3 min readAug 8, 2024

Idefics2 is a family of general multimodal model that takes in arbitrary sequences of text and images and generates text responses. It can perform various tasks such as answering questions about images, describing visual content, creating stories grounded in multiple images, extracting information from documents, and performing basic arithmetic operations.

Recommended Reading [Papers Explained 179: Obelics, Idefics]

The are three models in the Idefics model family:

idefics2–8b-base: the base model
idefics2–8b: the base model fine-tuned on a mixture of supervised and instruction datasets (text-only and multimodal datasets)
idefics2–8b-chatty: idefics2–8b further fine-tuned on long conversations

The models can be used for inference on multimodal tasks, such as image captioning and visual question answering, with the input being a text query along with one or multiple images. However, they do not support image generation.

The models and dataset are available at HuggingFace.

For optimal results, it is recommended to fine-tune Idefics2–8b on specific use-cases and data.

The instruction-fine-tuned model (idefics2–8b) is better at following user instructions and should be preferred for out-of-the-box use or as a starting point for fine-tuning.

idefics2–8b usually generates very short answers, while idefics2–8b-chatty is better suited for long generations.

Idefics2 is trained in two stages for maximum efficiency:

Images are processed at SigLIP’s native resolution (384x384 squares).
Images are processed at their native resolution (up to 980x980) and aspect ratio, with high-resolution images necessary for OCR data.

Training Data

Idefics2 is trained on a mixture of openly available datasets for the pretraining:

Interleaved web documents (Wikipedia, OBELICS)
Image-caption pairs (Public Multimodal Dataset, LAION-COCO)
OCR data (PDFA (en), IDL and Rendered-text)
Image-to-code data (WebSight)

Following common practices in the foundation model community, we further train the base model on task-oriented data. For this a multimodal instruction fine-tuning dataset is curated: The Cauldron, an open compilation of 50 manually-curated datasets formatted for multi-turn conversations.

Idefics2 is instruction fine tuned on the concatenation of The Cauldron and 9 text-only instruction fine-tuning datasets:

OpenHermes-2.5
lima
databricks-dolly-15k
MetaMathQA
MathInstruct
orca-math-word-problems-200k
math
atlas-math-sets
goat

Lora is used to train the parameters initialized from pre-trained backbones and full fine-tuning for newly initialized parameters (modality connector), as this strategy is found to be more stable as well as more computationally efficient.

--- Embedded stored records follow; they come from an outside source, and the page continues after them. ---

Computed values

Within LDA (VWN), Na2MgH4 (I4/mmm) (remark: doubtful) is found to have a direction-averaged hole mass mh (harmonic mean) of 0.896 m_e. SrCaAl2O5 (No. 8) was studied in r2SCAN meta-GGA (remark: doubtful), where its direction-averaged hole mass mh (harmonic mean) equals 1.375 m_e. Within vdW-DF2, C28H30O2S2 (No. 2) is found to have a direction-averaged hole mass mh (harmonic mean) of 2.316 m_e. Within r2SCAN meta-GGA, Ag3TeSe3Br (No. 160) is found to have a direction-averaged hole mass mh (harmonic mean) of 0.837 m_e.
DFT results

Calculations on AuCu3-type In<sub>3</sub>Y (111) in Pm-3m (10.7 Å thick film) with DFT-LDA yield a WF of 4.0 eV. Calculations on ordered Sn<sub>0.25</sub>Si<sub>0.75</sub> (11-20) in P3m1 (4.0 Å layer with hydrogen surface passivation) with GGA-PBE yield an ionisation energy of 5.5 eV. Calculations on a (10-11)-oriented surface of boron subarsenide (B<sub>6</sub>As) (9.7 Å thick film) with GGA-PBEsol yield an ionisation energy of 5.5 eV. Calculations on neutral interstitial C in Ti<sub>2</sub>CO in R-3m (28-atom supercell, elemental reference states) with GGA-PBE (remark: doubtful: it includes the strain energy of another functional's geometry) yield an energy of formation of 4.9 eV. With SevenNet-l3i5 (machine-learned potential), we obtain for Ag<sub>3</sub>KSe<sub>2</sub> (110) in C2/m (12.7 Å thick film) a surface formation energy of 0.2 J/m^2. With r2SCAN+D4, we obtain for H6Na2O10SSe in P1, No. 1 a conduction-band effective mass of 0.80 m_e. With GGA-PBE, we obtain for MoWC (001) in P2<sub>1</sub>/c (12.2 Å thick film) an avg. NN distance r<sub>NN</sub> of 2.090 Å, a slab thickness between the outermost nuclei of 10.78 Å and a minimum interatomic distance of 2.035 Å. Calculations on zinc-blende GaN in F-43m with DFT-LDA yield a theoretical largest gap near E<sub>F</sub> of 1.729 eV and a theoretical energy gap between occupied and unoccupied states of 1.729 eV. Measurements on GaN (F-43m) find a band gap of 3.3 eV (zincblende, 0 K). Calculations on ordered Cd<sub>0.5</sub>Zn<sub>0.5</sub>Se in R3m with HSE yield a theoretical band-gap energy of 2.0 eV. Experimentally, Cd0.5Zn0.5Se (alloy, F-43m) has a band gap of 2.1 eV (experimental value quoted from Adachi's 2009 compilation). With GGA-PBEsol, we obtain for ordered Al<sub>0.25</sub>In<sub>0.75</sub>N in P-43m a B<sub>0</sub> of 151 GPa. Calculations on a neutral Mg monovacancy (site 2 of 2) in Mg<sub>3</sub>H<sub>4</sub>O<sub>5</sub> in P-3m1 (supercell size: 48 atoms) with r2SCAN+rVV10 yield a total magnetic moment per cell of 1.961 Bohr magnetons and a maximum spin magnetic moment on a single atom of 0.280 Bohr magnetons. With GGA-PBE, we obtain for a neutral Li monovacancy in ordered Na<sub>0.5</sub>Li<sub>0.5</sub>NbO<sub>3</sub> in R3 (supercell size: 40 atoms) a total magnetic moment per cell of 0.980 Bohr magnetons and a maximum spin magnetic moment on a single atom of 0.077 Bohr magnetons.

First-principles data

Fe₇Ni (Cmmm) ((001) plane strained biaxially by +2.4%) was studied in EAM (force field), where its volume equals 11.9 Å³ per atom. Within PET-OMat-S (machine-learned potential), CoNiSi₂ (P2₁) ((010) plane strained biaxially by +1.2%) is found to have a volume of 11.2 Å³ per atom. Within r²SCAN+rVV10, Sn₂ZrS₄Te₂ (P3̄m1) (ε_[112̄0] = -2.25%, uniaxial) is found to have a volume of 25.8 Å³ per atom. As measured, C12H12Br2Cl2CuN2 (P-1) has a volume of 12.40 Å³/atom (111 K, diffraction). Within r²SCAN+D3(BJ), C12H12Br2Cl2CuN2 (P-1) is found to have a volume of 11.9 Å³ per atom.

DFT results

formula	space group	system	experiment	functional	volume [Å³ per atom]
monoclinic BiSbGeO$_5$	Cm, No. 8	-	-	r²SCAN	14.6
Ge2C3	Imma	-	-	PET-OMAD-S (machine-learned potential)	11.7
Pb3Ge3Si2	Pmm2	-	-	PBEsol	28.3
cubic titanium disulphide	Fd-3m, No. 227	(110) in-plane biaxial strain of -1.5%	unstrained TiS2 (C2/m): volume 39.12 Å³/atom (diffraction)	OFR2	18.7
A15 RhNb$_3$	-	(001) in-plane biaxial strain of -0.75%	unstrained RhNb3 (Pm-3n): volume 16.73 Å³/atom (diffraction)	HSE06	16.6
monoclinic Zn$_6$Ti$_3$Si$_2$Ge	C2/m, No. 12	-	-	HSE12+SOC	14.4
In3Al3P2Sb4	P3m1	-	-	B1WC	28.3
monoclinic Ga$_2$In$_2$TeS$_5$	Cm, No. 8	-	-	rVV10	25.0
tetragonal Sr$_2$SbBr	P4/mmm, No. 123	-	-	AM05	35.2
orthorhombic Sn$_2$CuAu$_2$Ni	Immm, No. 71	at a pressure of 4 GPa	-	r²SCAN	17.1
SrCaPt3Zn	R3m	at 10 GPa	-	WC	17.5
tetragonal Pd$_5$PtAs	P4/mmm, No. 123	-	-	SCAN	15.4
orthorhombic InGa$_3$As$_2$Sb$_2$	Pmm2, No. 25	-	-	PET-OMAD-S (machine-learned potential)	26.9
trigonal Nb$_2$Li$_2$Se$_3$Te	P3m1, No. 156	-	-	MACE-MPA-0 (machine-learned potential)	19.3
cubic TiLi$_3$NaS$_4$	P-43m, No. 215	-	-	r²SCAN	22.9
trigonal Bi$_2$Zn$_2$Sr	P-3m1, No. 164	-	-	PBEsol	28.4
Ca2CuNi2	Immm	-	-	PET-OMat-S (machine-learned potential)	18.5
monoclinic BiAuO$_2$	P2$_1$/m, No. 11	-	-	LDA	16.6
hexagonal GaInTi$_6$	P-6m2, No. 187	-	-	HSE06	17.0
tetragonal Al$_2$Cu$_4$TiSc	P4/mmm, No. 123	-	-	optB88-vdW	14.2
monoclinic KHBrI	Pm, No. 6	-	-	PET-MAD-S 1.6 (machine-learned potential)	38.0
lonsdaleite elemental silicon	-	(11-20) in-plane biaxial strain of -2%	unstrained Si (Fd-3m): volume 20.02 Å³/atom (298 K, diffraction)	spline MEAM (force field)	19.5
cubic argon	Pm-3n, No. 223	-	-	LDA	30.2
cubic hafnium monosilicide	Fm-3m, No. 225	-	HfSi (Pnma): volume 16.97 Å³/atom (diffraction)	r²SCAN+SOC	19.0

Calculated properties

MS1 gives CuHgF$_5$ (C2/m, #12) a magnetic moment of 0.25 Bohr magnetons per atom.

HSE06+D3(BJ) gives LiCuCl$_3$ (Cmc2$_1$, #36) a magnetic moment of 0.20 Bohr magnetons per atom.

HSE06 predicts that V$_2$Nb$_2$O$_7$ (C2/m, #12) has a magnetic moment of 0.55 Bohr magnetons per atom.

rev-vdW-DF2+U+SOC predicts that EuCoZn$_3$ (Pm-3m, #221) has a magnetic moment of 1.41 Bohr magnetons per atom.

Improvements over Idefics 1

NaViT strategy is used to manipulate images in their native resolutions (up to 980 x 980) and native aspect ratios, avoiding the need to resize images to fixed-size squares which has been historically done in the computer vision community.
Idefics2 has improved OCR abilities by utilizing the training data that requires transcribing text in an image or document. The model can also answer questions on charts, figures.
Idefics2 departs from the gated cross-attentions architecture of Idefics1 and simplifies the integration of visual features into the language backbone.
Images are fed to a vision encoder followed by learned Perceiver pooling and MLP modality projection. The pooled sequence is then concatenated with text embeddings.